Net Zero Council meets for the first time
The Net Zero Council convened for the first time on Tuesday (9 May), made up of the leaders of some of the world’s biggest banks, energy companies, technology giants and finance firms, and co-chaired by Energy Minister Lord Callanan and Co-op Group chief executive Shirine Khoury-Haq. The new Council discussed the UK’s position on net zero and the importance of building one coherent voice across government, finance and business to support the UK’s key sectors in the net zero transition.
Energy intensive businesses across the UK receive government support to become more energy efficient
On Tuesday (9 May), the Department for Energy Security and Net Zero announced £24.3 million of government funding to help clean up manufacturing processes and improve the energy efficiency of some of the UK’s most energy intensive businesses. The Industrial Energy Transformation Fund (IETF) supports businesses using high amounts of energy to reduce their fossil fuel using innovative low-carbon technologies. Businesses include Heineken, Kellogg’s, Toyota and Britvic among others.
Government drops plans to abolish leasehold system in England and Wales
The Department for Levelling Up, Housing and Communities will announce a new range of measures next month to protect the 10 million Britons who own their homes in a leasehold. Levelling Up Secretary Michael Gove is reported to be unable to find the Parliamentary time to legislate for a total ban, despite a pledge made in January to end it this year. Instead, Gove will announce measures including a cap on ground rents, more powers for tenants to choose their own property management companies and a ban on building owners forcing leaseholders to pay any legal costs incurred as part of a dispute.

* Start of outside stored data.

Relaxed surfaces of MoGa2O6 (P42/mnm)

Miller indices refer to the conventional cell with roughly a = 4.6 Å, c = 8.9 Å. A slab's termination, or an adsorbate's site, needn't be the most stable one. Unless it was free, the lattice is the bulk crystal's, which may come from another functional.

A (110) slab (16 Ga, 8 Mo and 48 O atoms), relaxed in r2SCAN+rVV10:
72
Lattice="6.4577 0 0 0 8.8426 0 0 0 28.123" pbc="T T F"
O 0 0 7.087
O 3.229 2.94 7.949
O 3.229 5.902 7.949
Mo 0 0 8.763
Mo 3.229 4.421 8.899
O 1.276 1.458 9.042
O 5.181 1.458 9.042
O 1.241 4.421 8.981
O 5.217 4.421 8.981
O 1.276 7.385 9.042
O 5.181 7.385 9.042
Ga 0 2.971 9.341
Ga 0 5.871 9.341
Ga 3.229 1.571 9.438
Ga 3.229 7.271 9.438
O 3.229 0 10.39
O 3.229 3.086 10.489
O 3.229 5.756 10.489
O 0 0 11.029
O 0 3.046 11.192
O 0 5.797 11.192
Ga 0 1.422 12.201
Ga 0 7.421 12.201
O 1.973 1.41 12.415
O 4.485 1.41 12.415
Ga 3.229 2.98 12.362
Ga 3.229 5.863 12.362
O 1.973 7.433 12.415
O 4.485 7.433 12.415
Mo 3.229 0 12.6
O 1.926 4.421 12.563
O 4.532 4.421 12.563
Mo 0 4.421 12.655
O 0 0 13.707
O 0 2.917 13.686
O 0 5.926 13.686
O 3.229 0 14.416
O 3.229 2.917 14.437
O 3.229 5.926 14.437
Mo 0 0 15.523
Mo 3.229 4.421 15.468
O 1.303 4.421 15.56
O 5.155 4.421 15.56
O 1.256 1.41 15.708
O 5.202 1.41 15.708
O 1.256 7.433 15.708
O 5.202 7.433 15.708
Ga 0 2.98 15.761
Ga 0 5.863 15.761
Ga 3.229 1.422 15.922
Ga 3.229 7.421 15.922
O 3.229 3.046 16.931
O 3.229 5.797 16.931
O 3.229 0 17.094
O 0 3.086 17.634
O 0 5.756 17.634
O 0 0 17.733
Ga 0 1.571 18.685
Ga 0 7.271 18.685
Ga 3.229 2.971 18.782
Ga 3.229 5.871 18.782
O 1.953 1.458 19.081
O 4.505 1.458 19.081
O 1.988 4.421 19.142
O 4.47 4.421 19.142
O 1.953 7.385 19.081
O 4.505 7.385 19.081
Mo 0 4.421 19.224
Mo 3.229 0 19.36
O 0 2.94 20.174
O 0 5.902 20.174
O 3.229 0 21.036

A (110) slab (24 Ga, 12 Mo and 72 O atoms), relaxed in r2SCAN+rVV10 with the first 36 atoms held:
108
Lattice="6.4577 0 0 0 8.8426 0 0 0 34.5807" pbc="T T F"
O 3.229 0 14.375
O 3.229 2.998 14.409
O 3.229 5.844 14.409
Mo 0 0 15.676
O 1.267 1.423 15.676
Ga 3.229 1.448 15.676
O 5.19 1.423 15.676
Ga 0 2.973 15.676
O 1.301 4.421 15.676
Mo 3.229 4.421 15.676
O 5.157 4.421 15.676
Ga 0 5.87 15.676
O 1.267 7.42 15.676
Ga 3.229 7.394 15.676
O 5.19 7.42 15.676
O 3.229 2.998 16.943
O 3.229 5.844 16.943
O 3.229 0 16.977
O 0 0 17.604
O 0 2.998 17.637
O 0 5.844 17.637
Mo 3.229 0 18.905
Ga 0 1.448 18.905
O 1.961 1.423 18.905
O 4.496 1.423 18.905
Ga 3.229 2.973 18.905
Mo 0 4.421 18.905
O 1.928 4.421 18.905
O 4.53 4.421 18.905
Ga 3.229 5.87 18.905
Ga 0 7.394 18.905
O 1.961 7.42 18.905
O 4.496 7.42 18.905
O 0 0 20.205
O 0 2.998 20.172
O 0 5.844 20.172
O 0 0 7.143
O 3.229 2.946 7.977
O 3.229 5.897 7.977
Mo 0 0 8.822
Mo 3.229 4.421 8.94
O 1.239 4.421 9.017
O 5.218 4.421 9.017
O 1.283 1.459 9.073
O 5.174 1.459 9.073
O 1.283 7.384 9.073
O 5.174 7.384 9.073
Ga 0 2.965 9.368
Ga 0 5.878 9.368
Ga 3.229 1.591 9.452
Ga 3.229 7.252 9.452
O 3.229 0 10.401
O 3.229 3.087 10.524
O 3.229 5.756 10.524
O 0 0 11.061
O 0 3.016 11.216
O 0 5.827 11.216
Ga 0 1.387 12.303
Ga 0 7.456 12.303
O 1.975 1.41 12.418
O 4.483 1.41 12.418
Ga 3.229 2.993 12.42
Ga 3.229 5.85 12.42
O 1.975 7.432 12.418
O 4.483 7.432 12.418
Mo 3.229 0 12.496
O 1.909 4.421 12.532
O 4.548 4.421 12.532
Mo 0 4.421 12.598
O 0 2.947 13.713
O 0 5.895 13.713
O 0 0 13.752
O 3.229 0 20.829
O 3.229 2.947 20.867
O 3.229 5.895 20.867
O 1.32 4.421 22.048
Mo 3.229 4.421 21.983
O 5.138 4.421 22.048
Mo 0 0 22.085
O 1.254 1.41 22.163
O 5.204 1.41 22.163
Ga 0 2.993 22.161
Ga 0 5.85 22.161
O 1.254 7.432 22.163
O 5.204 7.432 22.163
Ga 3.229 1.387 22.278
Ga 3.229 7.456 22.278
O 3.229 3.016 23.365
O 3.229 5.827 23.365
O 3.229 0 23.52
O 0 3.087 24.057
O 0 5.756 24.057
O 0 0 24.18
Ga 0 1.591 25.129
Ga 0 7.252 25.129
Ga 3.229 2.965 25.213
Ga 3.229 5.878 25.213
O 1.945 1.459 25.507
O 4.512 1.459 25.507
O 1.945 7.384 25.507
O 4.512 7.384 25.507
Mo 0 4.421 25.641
O 1.99 4.421 25.564
O 4.468 4.421 25.564
Mo 3.229 0 25.759
O 0 2.946 26.603
O 0 5.897 26.603
O 3.229 0 27.437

Full draft policy platform that could form 2024 Labour manifesto revealed
Yesterday (11 May), LabourList published a summary of an 86-page policy handbook, built on submissions from Labour groups and beyond, six National Policy Forum documents consulted on earlier this year, past consultations and pledges announced by the Shadow Cabinet in recent years. It is Labour’s most comprehensive policy platform yet since Starmer became leader, drawing up a “provisional but wide-ranging blueprint likely to shape the next general election manifesto”. Policies will first be “debated, amended and agreed” by those involved in the National Policy Forum, with National Policy Forum members able to file amendments until June before a key meeting in late July. These are then “subject to approval” at Labour’s annual conference, to decide the “party programme”. Then ahead of an election, representatives will hold a further “Clause V meeting” to decide which parts of the programme reach the manifesto.
Provisional policies that are relevant to built environment include a £28bn investment of public capital a year into the green economy, alongside an active industrial strategy, with strategic public investment attracting private sector investment; investment in both mitigating the climate crisis but also in adapting to the effects of a warming world, for example by rapidly improving flood defences, the resilience of our national infrastructure to extreme weather and other measures; tackle planning barriers to renewable energy projects, getting planning decision timelines down from years to just months, and remove the obstacles that are currently preventing businesses from investing in the UK; setting out a clear roadmap for decarbonisation; reforming the UK’s system of energy supply, generation and transmission and distribution so that it delivers cheaper bills for consumers and businesses, clean energy and energy security; upgrade every home that needs it to EPC standard C within a decade by installing energy-saving measures such as loft insulation, going street by street in locally-delivered programmes; establishing a new Industrial Strategy Council and place it on a statutory footing, bringing together industry, unions and other experts to inform policy-making; overseeing a significant expansion of economic devolution in England by the end of first term; delivering a landmark shift in skills provision and give people the tools they need in the workplaces of the future; reforming planning and arcane land purchase rules to get Britain building, while fixing the country’s development model; reforming the private rented sector, giving tenants greater security through a powerful new renters’ charter, which will include longer-term tenancies as standard, the right to reasonable alterations, ending Section 21 ‘no fault’ evictions and introducing a national register of landlords; and introducing a legally binding ‘Decent Homes Standard 2’ updated for the next decade that will apply to all buildings in the private rented sector.